[Stackless] Fwd: deepcopying (pickling) channels

Christian Tismer tismer at stackless.com
Sun Oct 27 23:18:39 CET 2013


On 25.10.13 16:55, John Ehresman wrote:
> On 10/24/13 8:20 PM, Christian Tismer wrote:
>> I looked into the old CVS sources. The code is different, but has the 
>> same
>> principle:
>>
>>> /* Get the __import__ function from the builtins */ if
>>> (PyDict_Check(builtins)) { import = PyObject_GetItem(builtins,
>>> import_str); if (import == NULL) PyErr_SetObject(PyExc_KeyError,
>>> import_str); } else import = PyObject_GetAttr(builtins, import_str);
>>> if (import == NULL) goto err; tup = Py_BuildValue("(O(s))", import,
>>> name);
>>
>> Richard's version uses a slightly different way, but also grabs 
>> __import__
>> from the builtins of the interpreter.
>
> It worries me a bit that this is only done for __import__ and not for 
> the other builtins; it suggests to me that there is a reason for 
> grabbing __import__
>
>> And the problem is that I am giving that function back, which is your
>> hook, right?
>
> The immediate issue is that pickle is failing to save globals because 
> of the value of __import__.  That is probably fixable, but I'm trying 
> to figure out when the saved globals is used -- what happens when a 
> pickle created when the debugger is running is unpickled when the 
> debugger isn't running?  What happens in the reverse case?

"Monk" tismer says:
"""
Here is what happened:

Stackless does a lot to avoid pickling module dicts.

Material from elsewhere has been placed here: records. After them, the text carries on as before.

Ti 3.442 2.987 10.401
Ti 6.014 4.482 10.352
Ti 3.443 5.976 10.401
Ti -4.308 7.463 10.4
Ti 0.873 7.487 10.351
Ti -1.721 8.956 10.402
O 5.17 0.004 11.362
O 2.592 1.496 11.362
O 7.753 1.481 11.364
O 0.015 2.957 11.433
O 5.173 2.982 11.361
O 2.602 4.481 11.365
O 7.726 4.479 11.433
O 0.018 6.006 11.431
O 5.174 5.979 11.362
O -2.594 7.481 11.365
O 2.592 7.467 11.362
O 5.17 8.958 11.362
Rh -0.133 3.275 13.537
Rh -2.272 4.511 13.537
Rh -0.148 5.719 13.536
Rh -0.888 4.437 15.57

A slab (N36O24Rh4Ti48, net moment 1.1 μB), relaxed in PBEsol with the first 48 atoms held:
112
Lattice="10.3475 0 0 -5.1737 8.9612 0 0 0 27.7" pbc="T T F"
O 1.725 0 2
O 6.898 0 2
O -0.862 1.494 2
O 4.311 1.494 2
O 1.725 2.987 2
O 6.898 2.987 2
O -0.862 4.481 2
O 4.311 4.481 2
O -3.449 5.974 2
O 1.725 5.974 2
O -0.862 7.468 2
O 4.311 7.468 2
Ti 3.449 0 2.95
Ti 8.623 0 2.95
Ti 0.862 1.494 2.95
Ti 6.036 1.494 2.95
Ti -1.725 2.987 2.95
Ti 3.449 2.987 2.95
Ti 0.862 4.481 2.95
Ti 6.036 4.481 2.95
Ti -1.725 5.974 2.95
Ti 3.449 5.974 2.95
Ti -4.312 7.468 2.95
Ti 0.862 7.468 2.95
N 0 0 4.17
N 5.174 0 4.17
N 2.587 1.494 4.17
N 7.761 1.494 4.17
N 0 2.987 4.17
N 5.174 2.987 4.17
N -2.587 4.481 4.17
N 2.587 4.481 4.17
N 0 5.974 4.17
N 5.174 5.974 4.17
N -2.587 7.468 4.17
N 2.587 7.468 4.17
Ti 1.725 0 5.389
Ti 6.898 0 5.389
Ti -0.862 1.494 5.389
Ti 4.311 1.494 5.389
Ti 1.725 2.987 5.389
Ti 6.898 2.987 5.389
Ti -0.862 4.481 5.389
Ti 4.311 4.481 5.389
Ti -3.449 5.974 5.389
Ti 1.725 5.974 5.389
Ti -0.862 7.468 5.389
Ti 4.311 7.468 5.389
N 3.447 0 6.594
N 8.621 0 6.594
N 0.859 1.499 6.596
N 6.037 1.492 6.594
N -1.724 2.988 6.596
N 3.45 2.989 6.594
N 0.862 4.481 6.596
N 6.042 4.481 6.596
N -1.724 5.974 6.596
N 3.45 5.972 6.594
N -4.311 7.47 6.594
N 0.859 7.462 6.596
Ti -0.003 0.003 7.789
Ti 2.585 1.497 7.789
Ti 7.761 1.495 7.802
Ti -0.005 2.997 7.811
Ti 5.178 2.987 7.789
Ti -2.576 4.481 7.811
Ti 2.585 4.481 7.803
Ti -0.006 5.965 7.812
Ti 5.178 5.975 7.788
Ti -2.586 7.467 7.803
Ti 2.586 7.464 7.788
Ti -0.003 8.959 7.788
N 6.904 0.009 9.018
N 4.312 1.494 9.023
N 9.483 1.488 9.023
N 1.731 2.986 9.024
N 6.894 2.982 9.023
N -0.862 4.481 9.042
N 4.301 4.481 9.018
N 1.731 5.975 9.023
N 6.894 5.979 9.024
N -0.865 7.474 9.023
N 4.311 7.468 9.023
N -3.444 8.952 9.018
Ti 0.879 1.465 10.209
Ti 8.617 2.977 10.218
Ti 0.875 4.48 10.222
Ti 6.002 4.481 10.21
Ti -1.731 5.985 10.221
Ti 0.879 7.498 10.209
Ti 8.629 0.007 10.263
Ti 6.038 1.502 10.262
Ti 3.441 2.985 10.261
Ti 3.442 5.977 10.261
Ti 6.038 7.46 10.261
Ti -1.719 8.956 10.262
O 5.171 0.004 11.191
O 2.592 1.494 11.192
O 7.752 1.479 11.199
O 0.028 2.938 11.248
O 5.171 2.983 11.192
O 2.603 4.481 11.199
O 7.704 4.48 11.248
O 0.028 6.024 11.246
O 5.172 5.978 11.192
O -2.595 7.482 11.199
O 2.592 7.468 11.192
O 5.171 8.957 11.192
Rh -0.161 3.285 13.256
Rh -2.251 4.492 13.257
Rh -0.161 5.698 13.257
Rh -0.857 4.492 15.245

A slab (N36O24Rh5Ti48, net moment 6.3 μB), relaxed in r2SCAN+rVV10 with the first 48 atoms held:
113
Lattice="10.3475 0 0 -5.1737 8.9612 0 0 0 27.7" pbc="T T F"
O 1.725 0 2
O 6.898 0 2
O -0.862 1.494 2
O 4.311 1.494 2
O 1.725 2.987 2
O 6.898 2.987 2
O -0.862 4.481 2
O 4.311 4.481 2
O -3.449 5.974 2
O 1.725 5.974 2
O -0.862 7.468 2
O 4.311 7.468 2
Ti 3.449 0 2.95
Ti 8.623 0 2.95
Ti 0.862 1.494 2.95
Ti 6.036 1.494 2.95
Ti -1.725 2.987 2.95
Ti 3.449 2.987 2.95
Ti 0.862 4.481 2.95
Ti 6.036 4.481 2.95
Ti -1.725 5.974 2.95
Ti 3.449 5.974 2.95
Ti -4.312 7.468 2.95
Ti 0.862 7.468 2.95
N 0 0 4.17
N 5.174 0 4.17
N 2.587 1.494 4.17
N 7.761 1.494 4.17
N 0 2.987 4.17
N 5.174 2.987 4.17
N -2.587 4.481 4.17
N 2.587 4.481 4.17
N 0 5.974 4.17
N 5.174 5.974 4.17
N -2.587 7.468 4.17
N 2.587 7.468 4.17
Ti 1.725 0 5.389
Ti 6.898 0 5.389
Ti -0.862 1.494 5.389
Ti 4.311 1.494 5.389
Ti 1.725 2.987 5.389
Ti 6.898 2.987 5.389
Ti -0.862 4.481 5.389
Ti 4.311 4.481 5.389
Ti -3.449 5.974 5.389
Ti 1.725 5.974 5.389
Ti -0.862 7.468 5.389
Ti 4.311 7.468 5.389
N 3.451 0.001 6.611
N 8.625 0.002 6.613
N 0.863 1.493 6.612
N 6.035 1.498 6.612
N -1.725 2.99 6.609
N 3.446 2.986 6.613
N 0.865 4.483 6.61
N 6.031 4.482 6.614
N -1.721 5.978 6.611
N 3.451 5.973 6.615
N -4.311 7.466 6.612
N 0.869 7.471 6.611
Ti 5.182 0.002 7.832
Ti 2.585 1.488 7.828
Ti 7.759 1.5 7.822
Ti -0.002 2.994 7.821
Ti 5.164 2.993 7.834
Ti -2.589 4.488 7.814
Ti 2.591 4.478 7.842
Ti 0.008 5.98 7.822
Ti 5.173 5.983 7.846
Ti -2.588 7.476 7.836
Ti 2.597 7.47 7.831
Ti -5.166 8.954 7.839
N -0.86 7.465 9.05
N 1.729 0.001 9.062
N 6.887 0.005 9.06
N 4.317 1.503 9.065
N 9.477 1.505 9.05
N 1.732 3.001 9.06
N 6.902 2.982 9.062
N -0.854 4.469 9.056
N 4.316 4.481 9.068
N 1.72 5.973 9.066
N 6.899 5.968 9.058
N 4.307 7.465 9.069
Ti 3.462 0.012 10.249
Ti 8.602 0.006 10.242
Ti 0.878 1.524 10.229
Ti -1.712 5.946 10.248
Ti 6.034 1.488 10.327
Ti -1.72 2.986 10.324
Ti 3.463 3.009 10.302
Ti 0.87 4.489 10.327
Ti 6.05 4.462 10.281
Ti 3.447 5.962 10.267
Ti -4.312 7.475 10.253
Ti 0.833 7.468 10.282
O -0.018 0.055 11.238
O 7.757 1.507 11.245
O -0.007 2.99 11.247
O -2.58 4.478 11.245
O 5.176 0.001 11.254
O 2.585 1.506 11.332
O 5.178 2.978 11.251
O 2.575 4.474 11.258
O 5.195 5.94 11.32
O -0.003 5.97 11.251
O -2.542 7.433 11.27
O 2.55 7.469 11.308
Rh 5.525 6.733 13.245
Rh 3.245 7.564 13.228
Rh -0.103 0.23 13.342
Rh 2.222 0.724 13.266
Rh -2.504 7.324 13.336

A slab (N36O24Rh5Ti48, net moment 6.4 μB), relaxed in r2SCAN+rVV10 with the first 48 atoms held:
113
Lattice="10.3475 0 0 -5.1737 8.9612 0 0 0 27.7" pbc="T T F"
O 1.725 0 2
O 6.898 0 2
O -0.862 1.494 2
O 4.311 1.494 2
O 1.725 2.987 2
O 6.898 2.987 2
O -0.862 4.481 2
O 4.311 4.481 2
O -3.449 5.974 2
O 1.725 5.974 2
O -0.862 7.468 2
O 4.311 7.468 2
Ti 3.449 0 2.95
Ti 8.623 0 2.95
Ti 0.862 1.494 2.95
Ti 6.036 1.494 2.95
Ti -1.725 2.987 2.95
Ti 3.449 2.987 2.95
Ti 0.862 4.481 2.95
Ti 6.036 4.481 2.95
Ti -1.725 5.974 2.95
Ti 3.449 5.974 2.95
Ti -4.312 7.468 2.95
Ti 0.862 7.468 2.95
N 0 0 4.17
N 5.174 0 4.17
N 2.587 1.494 4.17
N 7.761 1.494 4.17
N 0 2.987 4.17
N 5.174 2.987 4.17
N -2.587 4.481 4.17
N 2.587 4.481 4.17
N 0 5.974 4.17
N 5.174 5.974 4.17
N -2.587 7.468 4.17
N 2.587 7.468 4.17
Ti 1.725 0 5.389
Ti 6.898 0 5.389
Ti -0.862 1.494 5.389
Ti 4.311 1.494 5.389
Ti 1.725 2.987 5.389
Ti 6.898 2.987 5.389
Ti -0.862 4.481 5.389
Ti 4.311 4.481 5.389
Ti -3.449 5.974 5.389
Ti 1.725 5.974 5.389
Ti -0.862 7.468 5.389
Ti 4.311 7.468 5.389
N 3.446 0.003 6.612
N 8.622 -0.001 6.609
N 0.862 1.496 6.611
N 6.035 1.491 6.611
N -1.722 2.987 6.613
N 3.451 2.988 6.611
N 0.862 4.484 6.612
N 6.043 4.479 6.612
N -1.723 5.978 6.615
N 3.452 5.973 6.612
N -4.308 7.468 6.609
N 0.858 7.468 6.614
Ti 5.163 0 7.832
Ti 2.583 1.503 7.829
Ti 7.759 1.489 7.824
Ti 0.005 2.997 7.844
Ti 5.179 2.988 7.828
Ti -2.573 4.481 7.836
Ti 2.587 4.476 7.833
Ti -0.001 5.969 7.845
Ti 5.183 5.97 7.819
Ti -2.586 7.476 7.843
Ti 2.584 7.466 7.813
Ti 5.172 8.957 7.822
N 4.315 4.484 9.047
N 6.902 0.007 9.061
N 4.316 1.488 9.064
N 9.476 1.486 9.052
N 1.73 2.99 9.06
N 6.89 2.985 9.06
N -0.865 4.487 9.072
N 1.725 5.982 9.057
N 6.893 5.978 9.065
N -0.859 7.47 9.068
N 4.318 7.48 9.052
N -3.443 8.95 9.06
Ti 0.878 1.468 10.225
Ti 3.461 6.014 10.248
Ti 8.633 0.017 10.324
Ti 6.036 1.512 10.324
Ti 3.459 2.984 10.252
Ti 8.607 2.991 10.252
Ti 0.858 4.482 10.253
Ti 6.005 4.492 10.284
Ti -1.723 5.992 10.271
Ti -4.3 7.471 10.325
Ti 0.879 7.5 10.283
Ti -1.709 8.95 10.304
O 5.177 0.01 11.25
O 7.754 1.48 11.249
O -0.013 2.928 11.24
O 5.169 5.977 11.249
O 2.594 7.469 11.243
O 5.165 8.954 11.249
O 2.589 1.48 11.331
O 5.175 2.988 11.253
O 2.636 4.522 11.263
O 7.713 4.481 11.306
O 0.024 6.012 11.321
O -2.597 7.473 11.257
Rh -1.897 4.356 13.212
Rh 2.266 2.301 13.254
Rh -0.065 2.751 13.345
Rh 2.687 4.666 13.331
Rh 0.361 5.225 13.258

A slab (N36O24Rh5Ti48, net moment 6.3 μB), relaxed in r2SCAN+rVV10 with the first 48 atoms held:
113
Lattice="10.3475 0 0 -5.1737 8.9612 0 0 0 27.7" pbc="T T F"
O 1.725 0 2
O 6.898 0 2
O -0.862 1.494 2
O 4.311 1.494 2
O 1.725 2.987 2
O 6.898 2.987 2
O -0.862 4.481 2
O 4.311 4.481 2
O -3.449 5.974 2
O 1.725 5.974 2
O -0.862 7.468 2
O 4.311 7.468 2
Ti 3.449 0 2.95
Ti 8.623 0 2.95
Ti 0.862 1.494 2.95
Ti 6.036 1.494 2.95
Ti -1.725 2.987 2.95
Ti 3.449 2.987 2.95
Ti 0.862 4.481 2.95
Ti 6.036 4.481 2.95
Ti -1.725 5.974 2.95
Ti 3.449 5.974 2.95
Ti -4.312 7.468 2.95
Ti 0.862 7.468 2.95
N 0 0 4.17
N 5.174 0 4.17
N 2.587 1.494 4.17
N 7.761 1.494 4.17
N 0 2.987 4.17
N 5.174 2.987 4.17
N -2.587 4.481 4.17
N 2.587 4.481 4.17
N 0 5.974 4.17
N 5.174 5.974 4.17
N -2.587 7.468 4.17
N 2.587 7.468 4.17
Ti 1.725 0 5.389
Ti 6.898 0 5.389
Ti -0.862 1.494 5.389
Ti 4.311 1.494 5.389
Ti 1.725 2.987 5.389
Ti 6.898 2.987 5.389
Ti -0.862 4.481 5.389
Ti 4.311 4.481 5.389
Ti -3.449 5.974 5.389
Ti 1.725 5.974 5.389
Ti -0.862 7.468 5.389
Ti 4.311 7.468 5.389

For that reason,
there is extra support for the case when pickling of a module dict happens.

Test code:
#-------------------------------------------------------------
import pickle

def func(): pass

class Test0(object):
     def __init__(self):
         self.func = func

class Test1(object):
     def __init__(self):
         self.func = lambda s: 0
#-------------------------------------------------------------

In Test0, func is an entry of module __main__. The __dict__ of __main__
is found as the dict of __main__, and the support machinery works.

In Test1, func is an anonymous lambda, and its func_globals dict must be
pickled since it is not reachable from the module globals.

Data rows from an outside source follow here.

Relaxed structures from a DFT study of CH3CH(CH3)NCH2 adsorbed on Si-terminated CoSi2(111)

They can include metastable forms and reference structures, such as a clean host or a free molecule. Learned potentials proposed many of the starting structures, and made any amorphous part.

A slab (C4Co36H9NSi72), relaxed in rev-vdW-DF2 with the first 54 atoms held:
122
Lattice="11.3475 0 0 -5.6737 9.8272 0 0 0 27.5" pbc="T T F"
Si 0 2.184 6
Si 3.783 2.184 6
Si 7.565 2.184 6
Si -1.891 5.46 6
Si 1.891 5.46 6
Si 5.674 5.46 6
Si -3.782 8.735 6
Si 0 8.735 6
Si 3.783 8.735 6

Stackless grabs __import__ from __builtin__, in order to get __main__,
then builds a reconstructor which can build the lambda and assign it
to __main__.

But now __import__ must be resolved. In the normal case, with no Wing
running, this is a known __builtin__ member and we are done.

When Wing IDE is active, __import__ is actually function wingdb_import_hook
of module tdbgtracer27stacklessx64, and that cannot be imported.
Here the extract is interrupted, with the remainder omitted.